This ambiguity is typical of Sosnowska’s work, which began with an interest in the standardised reconstruction of her native Poland after World War II, and now takes a more general investigative approach to buildings, in terms of the forms they take, the stuff they are made of, and their capacity to trigger intellectual and emotional responses. Sometimes, these investigations are little short of aggressive. Late last year, Sosnowska filled the upper floor of Edinburgh’s Talbot Rice gallery with strips of industrial rubber sheeting that hung densely from the ceiling, treating visitors brave enough to enter the work to a claustrophobic, confusing journey through the space. The last time she exhibited at The Modern Institute, back in 2004, the gallery was filled with a strange, roving tube-like structure finished in municipal brown paint and dotted with small entranceways, which forced viewers to find routes through and around it. In the Polish Pavilion at the 52nd Venice Bienale, her work 1:1 was a huge model of a building’s skeleton, forced into too small a space, and buckling under its own weight.

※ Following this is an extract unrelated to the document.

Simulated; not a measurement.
{"material": "amorphous Si₅₈Al₂₃Sc₁₉ oxide", "family": "silicate, aluminate and oxynitride glasses", "design": {"Al": 23, "Mg": 0, "Sr": 0, "La": 0, "Y": 0, "Sc": 19, "Ta": 0, "Ti": 0, "nitrogen": 0}, "nominal_atomic_percent": {"Si": 20.79, "Al": 8.24, "Sc": 6.81, "O": 64.16}, "method": "One small cell of this glass, which a learned potential quenched from the melt. r²SCAN in the DFT code relaxed the atoms without spin, in a cell whose volume the potential had set, and HSE06 was run on the result. A gap lies between a cell's highest filled and lowest empty levels at Γ, so tail and defect states count. The formation energy is from the elements' crystals and O₂ and N₂ molecules, with no correction. The quench is many orders of magnitude faster than any real melt's, and the glass has no hydrogen or pores, so a deposited film may be denser or lighter. This composition may crystallise or unmix when it is really melted.", "check_against_measurements": "None of these values has been checked against measurements.", "atoms_in_the_cell": {"Al": 6, "O": 52, "Sc": 6, "Si": 17}, "shows_crystalline_order": false, "formation_energy_ev_per_atom": -3.094, "r2scan_gap_ev": 4.676, "hse06_gap_ev": 5.94, "relaxation": {"converged": true, "steps": 8, "energy_change_ev": -0.109, "largest_force_left_ev_per_angstrom": 0.022}, "structure_from_the_learned_potential": {"cubic_cell_side_angstrom": 10.422, "positions_angstrom": {"Al": [[9.52, 0.307, 4.355], [4.409, 3.072, 5.585], [6.98, 4.91, 0.563], [2.62, 2.957, 8.204], [0.728, 0.94, 8.52], [8.807, 2.829, 9.289]], "O": [[7.863, 0.166, 3.901], [0.345, 8.854, 0.885], [3.562, 0.588, 0.939], [6.965, 5.879, 9.523], [4.168, 3.432, 9.111], [3.045, 3.853, 1.799], [7.98, 0.17, 1.246], [3.894, 8.011, 4.619], [4.328, 1.31, 5.476], [0.917, 2.295, 7.452], [0.822, 7.843, 6.019], [7.901, 2.589, 7.756], [1.897, 4.23, 9.241], [7.735, 5.766, 1.873], [4.29, 8.139, 7.259], [7.342, 3.289, 10.235], [0.729, 6.25, 0.032], [3.228, 0.155, 3.339], [9.146, 4.535, 3.587], [9.848, 2.112, 4.365], [2.958, 3.412, 6.521], [9.942, 10.158, 5.909], [5.124, 0.865, 9.173], [2.459, 1.254, 9.073], [3.857, 6.118, 2.805], [7.523, 2.922, 5.041], [5.327, 4.641, 1.287], [3.496, 9.224, 9.484], [4.345, 8.627, 2.1], [1.894, 7.876, 2.833], [2.072, 2.022, 4.343], [0.599, 1.793, 1.535], [5.994, 8.259, 9.231], [7.758, 4.976, 6.546], [0.786, 9.611, 8.082], [8.694, 7.958, 9.369], [7.776, 2.395, 2.575], [4.627, 3.817, 3.977], [0.613, 5.086, 5.638], [7.809, 6.635, 4.512], [10.415, 9.781, 3.143], [5.683, 0.608, 2.456], [2.146, 10.154, 5.819], [3.85, 6.628, 9.469], [9.757, 1.308, 9.524], [0.711, 6.27, 7.991], [5.693, 3.301, 6.798], [2.862, 6.228, 6.262], [5.503, 6.263, 5.797], [7.42, 7.375, 7.203], [9.8, 7.127, 2.865], [9.72, 4.271, 9.23]], "Sc": [[5.92, 2.597, 8.856], [9.883, 0.342, 0.988], [2.275, 2.028, 2.25], [1.006, 3.16, 5.667], [0.177, 7.927, 9.497], [3.595, 4.888, 10.305]], "Si": [[0.817, 9.401, 6.424], [7.132, 6.367, 5.976], [4.337, 10.228, 2.19], [8.605, 6.046, 3.18], [0.588, 5.181, 9.278], [0.384, 8.335, 2.463], [7.301, 0.797, 2.543], [1.248, 6.319, 6.416], [3.467, 7.641, 3.094], [8.592, 3.037, 3.83], [3.717, 0.371, 9.705], [4.157, 7.162, 5.988], [7.287, 3.452, 6.521], [4.307, 4.568, 2.603], [4.43, 8.007, 8.888], [7.3, 7.325, 8.868], [2.98, 0.738, 4.868]]}}, "structure_relaxed_by_dft": {"cubic_cell_side_angstrom": 10.422, "positions_angstrom": {"Al": [[9.479, 0.276, 4.376], [4.415, 3.083, 5.562], [6.995, 4.925, 0.565], [2.603, 2.984, 8.184], [0.726, 0.954, 8.494], [8.805, 2.832, 9.267]], "O": [[7.818, 0.166, 3.931], [0.33, 8.851, 0.889], [3.545, 0.576, 0.943], [6.988, 5.895, 9.526], [4.165, 3.449, 9.08], [3.06, 3.829, 1.759], [7.985, 0.195, 1.262], [3.872, 7.96, 4.629], [4.35, 1.325, 5.42], [0.909, 2.314, 7.44], [0.894, 7.845, 6.021], [7.871, 2.577, 7.759], [1.886, 4.232, 9.256], [7.758, 5.755, 1.886], [4.319, 8.134, 7.255], [7.344, 3.288, 10.225], [0.636, 6.226, 0.05], [3.208, 0.175, 3.322], [9.157, 4.516, 3.623], [9.818, 2.086, 4.386], [2.946, 3.394, 6.492], [9.973, 10.149, 5.915], [5.133, 0.882, 9.221], [2.458, 1.268, 9.08], [3.808, 6.109, 2.754], [7.495, 2.913, 5.044], [5.326, 4.659, 1.261], [3.507, 9.228, 9.463], [4.343, 8.625, 2.125], [1.881, 7.914, 2.857], [2.064, 2.033, 4.32], [0.609, 1.763, 1.57], [6.012, 8.276, 9.242], [7.747, 4.963, 6.56], [0.822, 9.626, 8.072], [8.716, 7.962, 9.354], [7.767, 2.403, 2.588], [4.623, 3.845, 3.962], [0.638, 5.088, 5.68], [7.819, 6.617, 4.522], [10.357, 9.776, 3.133], [5.672, 0.609, 2.438], [2.179, 10.174, 5.808], [3.873, 6.64, 9.475], [9.781, 1.324, 9.532], [0.744, 6.292, 8.019], [5.677, 3.301, 6.806], [2.9, 6.192, 6.319], [5.519, 6.255, 5.78], [7.411, 7.372, 7.205], [9.807, 7.113, 2.883], [9.706, 4.274, 9.145]], "Sc": [[5.916, 2.605, 8.86], [9.872, 0.331, 0.984], [2.282, 2.01, 2.244], [0.991, 3.16, 5.641], [0.18, 7.914, 9.515], [3.595, 4.9, 10.285]], "Si": [[0.859, 9.409, 6.418], [7.144, 6.355, 5.984], [4.327, 10.228, 2.196], [8.62, 6.026, 3.2], [0.568, 5.173, 9.275], [0.362, 8.34, 2.474], [7.29, 0.804, 2.561], [1.285, 6.318, 6.45], [3.451, 7.632, 3.098], [8.58, 3.024, 3.848], [3.714, 0.382, 9.707], [4.175, 7.138, 6.003], [7.269, 3.441, 6.523], [4.302, 4.564, 2.568], [4.456, 8.016, 8.883], [7.309, 7.338, 8.866], [2.988, 0.768, 4.849]]}}, "run_times": ["a learned potential's quench at 7 K/ps in LAMMPS, 4 melts to a run, 4 runs (399 atoms): 3,148 to 3,287 s each on 4 vCPUs (Intel Xeon).", "a learned potential's quench of 6 small cells in LAMMPS (81 atoms): 222 s on 4 vCPUs (AMD EPYC).", "r²SCAN relaxation, 6 runs (78 to 81 atoms): 17 to 53 s each on 16 vCPUs (AMD EPYC).", "r²SCAN single point, 6 runs (78 to 81 atoms): 5 to 11 s each on 16 vCPUs (AMD EPYC, Intel Xeon).", "HSE06 single point, 6 runs (78 to 81 atoms): 13 to 21 s each on 16 vCPUs (AMD EPYC, Intel Xeon)."]}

Inside the gallery Grill is a continuation of the themes explored in these past works, an architectural feature that runs amok. At its centre, there’s a perfectly functional, rather pretty security grill set into a window frame. But it has gone to seed, sprouting a tangle of intersecting steel wire tendrils that thrust out into space, embedding themselves into the floor, walls and ceiling. Like those rubber strips at Talbot Rice, or the large scale installation that once graced this gallery, Grill is an infestation, something that is growing out of control in the room, making the space worse than useless - to reach the sheets of paper listing the works on show, visitors have to gingerly step over and duck under the work. This is a fairly unpleasant experience, and a fraught one - the piece is a valuable work of art, after all, not something you want to trip on or bash into - but Grill is also a beautiful piece. That conflict is at the heart of this strand of Sosnowska’s practice, which she has described as ‘anti-architecture’: her work does everything that architecture shouldn’t do, making spaces that are aesthetically pleasing but that lack function or function actively against the people that inhabit them. This is more than a détournement of architectural language, it’s a critique of architectural failure, a prickly satire of the Modernist experiment, the Utopian vision which, diluted and misunderstood, resulted in grim housing schemes and crumbling prefabs, structures that worked on the drawing board but failed on site.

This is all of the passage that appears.